Summer Squash Tacos with Queso Fresco and Avocado Salsa

This is where you’ll find creative, unfussy meal ideas plus plenty of cooking advice—like what to do with that bumper crop of zucchini or how to store delicate heirloom tomatoes. Every other week, Fatima hits the farmers market and chooses a peak-season ingredient to explore in depth. Follow along, and you’ll learn how to turn the season’s bounty into easy plant-based meals that’ll be on the table in under an hour.


    • 2 Tbsp. vegetable oil
    • 4 medium yellow summer squash (1¼ lb.), cut into 1-in. chunks
    • ¾ tsp. ground cumin
    • ¼–¾ tsp. cayenne pepper
    •  Kosher salt
    •  1 medium avocado, peeled and pitted
    • 3 Tbsp. fresh lime juice, plus lime wedges for squeezing
    • ¼ cup coarsely chopped cilantro, plus more for garnish
    •  Six 6-in. corn tortillas
    • ½ small yellow onion, coarsely chopped
    • 1 cup crumbled queso fresco (5 oz.)
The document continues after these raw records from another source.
First-principles data

Sn8SSe4Te3 (space group Pm) by r2SCAN+rVV10 -> density 6.020 g/cm³, mean distance to the nearest neighbour 2.776 Å, lattice constant a 9.403 Å, lattice constant b 4.213 Å, lattice constant c 11.70 Å, β of the conventional cell 90.58 °
Cd4ZrCaSb4 (space group P2/m, monoclinic) by GGA-PBE (remark: doubtful) -> density of states within about 0.2 eV of the Fermi level 0.329 states/eV per atom
cubic PbRbI3 (space group Pm-3m, cubic), lattice fixed to that of CsPbI3 by MS2 -> hole mass (harmonic mean over directions) 0.124 m_e
Hf2CaSrO6 (space group P4/mmm, tetragonal), under 6 GPa by GGA-PBE -> lattice constant a 5.761 Å, lattice constant c 4.073 Å, density 7.131 g/cm³, mean distance to the nearest neighbour 2.205 Å, shortest distance from Hf to its first shell of neighbours 2.037 Å, longest distance from Hf to its first shell of neighbours 2.037 Å
W3Mo3Co7 (space group R3m) by DFT-LDA -> density of states within about 0.4 eV of the Fermi level 1.103 states/eV per atom, spin polarisation near the Fermi level -2.06 %
PtMnLa3Pr (space group I-4m2, tetragonal) by GGA-PBE -> volume 30 Å³/atom
Ti2HfSr3O9 (space group P4/mmm, tetragonal), +1.6% (110) biaxial strain, out-of-plane dimension fixed by r2SCAN meta-GGA -> mean distance to the nearest neighbour 2.151 Å, shortest distance from Ti to its first shell of neighbours 1.952 Å, longest distance from Ti to its first shell of neighbours 2.013 Å
BPS4 (space group I222), +3.6% biaxial strain in the (001) plane by DFT-LDA -> computed smallest direct gap 1.948 eV [experiment: unstrained BPS4 (alloy, Ibam): band gap 3.3 eV (UV-vis-NIR spectroscopy)]
AlTiO3 (space group R3c, rhombohedral) by GGA-PBEsol -> density 4.304 g/cm³, mean distance to the nearest neighbour 1.899 Å, lattice constant a 4.962 Å, lattice constant c 13.34 Å, mean distance from the Al site to its 6 nearest neighbours 1.933 Å
AgGeF6 (space group P-1) by DFT-LDA (remark: doubtful) -> formation energy -2.1 eV/atom
Ba2FeSnO6 (space group P4/mmm) by GGA-PBEsol -> volume 13 Å³/atom
AlIn5P6 (space group Cm, monoclinic), +3% axial strain along [001] at fixed cross-section by r2SCAN meta-GGA -> electron effective mass 0.09 m_e
ordered Ta0.25Nb0.75N (space group Pmm2, orthorhombic) by HSE06 hybrid DFT -> computed smallest direct gap 1.179 eV
ilmenite-type TaLiO3 by GGA-PBE -> electron effective mass 2.94 m_e
Cu2AgAuCe4 (space group Pmmm, orthorhombic) by PET-OMat-S (machine-learned potential) -> lowest optical phonon at the zone centre (negative if imaginary) -27.96 cm⁻¹
InScY2N4 (space group I4/mmm, tetragonal), (110) plane strained biaxially by -2% by PBE0 -> computed smallest direct gap 2.264 eV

DFT results

[r2SCAN meta-GGA] TaRu7 (Fm-3m, no. 225): density of states within about 0.2 eV of the Fermi energy = 0.940 states/eV per atom
[GGA-PBEsol] MoRuGe (P-6m2, no. 187): density of states within about 0.2 eV of the Fermi energy = 0.358 states/eV per atom, mean magnitude of the group velocity on the Fermi surface = 5.376 10⁵ m/s, isotropic shear modulus μ (Hill approximation) = 101.5 GPa, E_Hill = 268.8 GPa, C11 = 448.8 GPa, C12 = 272.7 GPa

DFT results

PBEsol gives a nanosheet of Hf₃ZrSe₇Te (in-plane ε_xx = ε_yy = +1.2%) an IP of 5.12 eV.
LDA gives a nanosheet of PbSe an IP of 4.52 eV.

Calculated properties

According to DFT-r2SCAN, ScPt2Zn3 in P6/mmm has a CIELAB lightness L* of 73, a CIELAB a* of 10, a b* coordinate in CIELAB colour space of 1 and a CIELAB chroma C* of 10.
According to DFT-r2SCAN, NbV3Cr4 in P4/mmm has a CIELAB lightness L* of 79, a CIELAB a* of -1, a b* coordinate in CIELAB colour space of -4 and a CIELAB chroma C* of 4.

Simulation summary

Compound  Space group  Case  Theory  Remark  Result  experimental value
TaRh2Ni  Amm2, #38  -  r2SCAN  -  a-axis length 4.316 Å; lattice parameter b 5.431 Å; unit-cell parameter c 9.362 Å; density 13.48 g cm⁻³; avg. NN distance rNN 2.641 Å; avg. distance from Ta to its 12 NNs 2.696 Å  -
beta-Cr2N  -  -  r2SCAN  -  a-axis length 4.741 Å; unit-cell parameter c 4.378 Å; density 6.898 g cm⁻³; avg. NN distance rNN 1.907 Å; avg. distance from Cr to its 3 NNs 1.920 Å  a = 4.76, c = 4.438 Å (hexagonal), density 6.51 g/cm³ (hexagonal, theoretical density)
NpGa2  P6/mmm, #191  -  PBEsol  -  a-axis length 4.729 Å; unit-cell parameter c 2.770 Å; density 11.65 g cm⁻³; avg. NN distance rNN 2.744 Å; avg. distance from Ga to its 11 NNs 2.918 Å  -
alpha-NbPd3  -  -  r2SCAN  -  a-axis length 3.900 Å; unit-cell parameter c 8.029 Å; density 11.21 g cm⁻³; avg. NN distance rNN 2.758 Å; avg. distance from Pd to its 12 NNs 2.785 Å  a = 3.895, c = 7.913 Å (D022)
LaNiSiN  P4/nmm, #129  -  r2SCAN  -  a-axis length 3.827 Å; unit-cell parameter c 8.325 Å; density 6.527 g cm⁻³; avg. NN distance rNN 2.078 Å; mean nearest-neighbor distance dNN(Si) 1.771 Å  -
BaPtGaSn2  I4mm, #107  -  r2SCAN  -  a-axis length 4.792 Å; unit-cell parameter c 10.99 Å; density 8.415 g cm⁻³; avg. NN distance rNN 2.777 Å; avg. distance from Sn to its 4 NNs 2.839 Å  -
PbSnTe2  R3m, #160  -  HSE06  -  a-axis length 4.446 Å; unit-cell parameter c 24.45 Å; density 6.917 g cm⁻³; avg. NN distance rNN 3.064 Å; avg. distance from Te to its 6 NNs 3.292 Å  -
SnGeTe2  -  sheet, two layers, parallel, Sn over a deeper Te  r²SCAN+rVV10  -  a-axis length 4.171 Å; avg. NN distance rNN 2.864 Å; height difference Δz between the highest and lowest atoms 13.35 Å; distance between the centres of the two layers 7.974 Å  -
MgHf2C  R-3m, #166  -  r2SCAN  -  a-axis length 3.274 Å; unit-cell parameter c 23.28 Å; density 9.062 g cm⁻³; avg. NN distance rNN 2.506 Å; avg. distance from Hf to its 3 NNs 2.258 Å  -
CaBeSbH  P3m1, #156  -  HSE06  -  a-axis length 4.110 Å; unit-cell parameter c 4.723 Å; density 4.130 g cm⁻³; avg. NN distance rNN 1.944 Å; mean nearest-neighbor distance dNN(Be) 1.456 Å  -
GaSe  -  free-standing 2D crystal, bilayer, one layer rotated by 180°, Se over deeper-lying Se  HSE06+D3  -  a-axis length 3.772 Å; avg. NN distance rNN 2.453 Å; height difference Δz between the highest and lowest atoms 12.93 Å; distance between the centres of the two layers 8.188 Å  -
Ti5V  P-62m  -  r2SCAN  doubtful: a missing or small moment may come from starting with too little spin, or none  a-axis length 5.017 Å; unit-cell parameter c 4.591 Å; density 4.818 g cm⁻³; avg. NN distance rNN 2.805 Å; avg. distance from V to its 12 NNs 2.847 Å  -
Sc4IrNi2Zn  R-3m, #166  -  r2SCAN  -  a-axis length 4.541 Å; unit-cell parameter c 22.38 Å; density 6.914 g cm⁻³; avg. NN distance rNN 2.750 Å; avg. distance from Sc to its 14 NNs 2.972 Å  -
Po3Bi2  -  free-standing 2D crystal, bilayer, one layer rotated by 180°, Po over deeper-lying Po  HSE06+D3  -  a-axis length 4.454 Å; avg. NN distance rNN 3.164 Å; height difference Δz between the highest and lowest atoms 18.36 Å; distance between the centres of the two layers 10.64 Å  -
Sc2Mn2CoAl  C2/m, #12  -  PBEsol  -  a-axis length 8.808 Å; lattice parameter b 4.693 Å; unit-cell parameter c 4.998 Å; density 5.567 g cm⁻³; avg. NN distance rNN 2.538 Å; ∠(a, c) of the conventional cell 124.4 degrees  -
CrB-type YGe  Cmcm, #63  -  r2SCAN  -  a-axis length 4.285 Å; lattice parameter b 10.73 Å; unit-cell parameter c 3.954 Å; density 5.901 g cm⁻³; avg. NN distance rNN 2.828 Å; avg. distance from Ge to its 9 NNs 2.962 Å  a = 4.262, b = 10.694, c = 3.941 Å (powder, diffraction, on the paper's own axes)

Calculations on a two-dimensional structure of PbAt$_{2}$ (space group R$\bar{3}$m, #166) (2-layer-thick film) with r²SCAN+rVV10 yield a mean nearest-neighbor separation of 3.317 angstrom, a height difference Δz between the highest and lowest atoms of 11.32 angstrom and a mean interlayer distance of 7.365 angstrom.
With HSE, we obtain for the orthorhombic calcium zirconate(001) surface (space group Pnma, #62) (8.3 Å thin film) a mean nearest-neighbor separation of 2.081 angstrom, a slab thickness between the outermost nuclei of 7.254 angstrom and a min. internuclear distance of 1.925 angstrom.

DFT results

r2SCAN's bands fitted to HSE06's (with spin-orbit coupling) run on As2BaZn2 (space group P-3m1, #164), temperature: 600, bands: hse06, carriers: electrons, doping: 19 finished: HSE06 band gap of the underlying bands, including spin–orbit coupling = 0.85 eV
r²SCAN run on CdPbTe2 (space group I-42d, #122), (114) slab finished: E_surf = 0.2 J/m^2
adsorbed O$_{2}$ on Al/Co-terminated CoAl(110) was studied in rev-vdW-DF2 (remark: some starts fell apart, so it may be short-lived), where its smallest bond length between O of the adsorbate and Al of the surface equals 1.79 Å, its smallest bond length between O of the adsorbate and Co of the surface equals 1.90 Å and its r(O–O) within the adsorbate equals 1.54 Å.
Within vdW-DF2, atomic O adsorbed on bare NiAl(110) (coverage 1.08 per nm²) is found to have a shortest O_ads–Al_surf bond distance of 1.81 Å.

First-principles data

AFQMC on cohesion (with the RPA's size correction) predicts that silver magnesium indium telluride (AgMg2InTe4) (space group I-42m) has an E_coh (AFQMC) of 2.97 eV atom⁻¹ and a relative correlation contribution to the cohesive energy of 40.1 %.
AFQMC on cohesion (with the RPA's size correction) predicts that Rb2SiS3 (space group C2/m) has an E_coh (AFQMC) of 3.90 eV atom⁻¹ and a relative correlation contribution to the cohesive energy of 35 %.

  1. To a large skillet set over medium-high heat, add the oil. When the oil is hot and shimmering, add the squash, cumin, and cayenne. Season lightly with salt and cook, stirring occasionally, until light golden and barely tender, about 10 minutes. Remove from the heat, adjust the seasoning to taste, and set aside.
  2. To a blender, add the avocado, lime juice, cilantro, and ¼ cup of water. Blend until smooth, season to taste with salt, and set aside.
  3. Assemble the tacos: Either directly over a gas burner or in a dry cast iron skillet set over medium-high heat, toast the tortillas, turning once, until soft and pliable, about 1 minute. Transfer to a platter in a single layer.
  4. To serve, evenly spoon the squash atop the tortillas, then top each taco with the reserved avocado salsa, onion, and queso fresco. Garnish with cilantro and serve warm, with lime wedges for squeezing.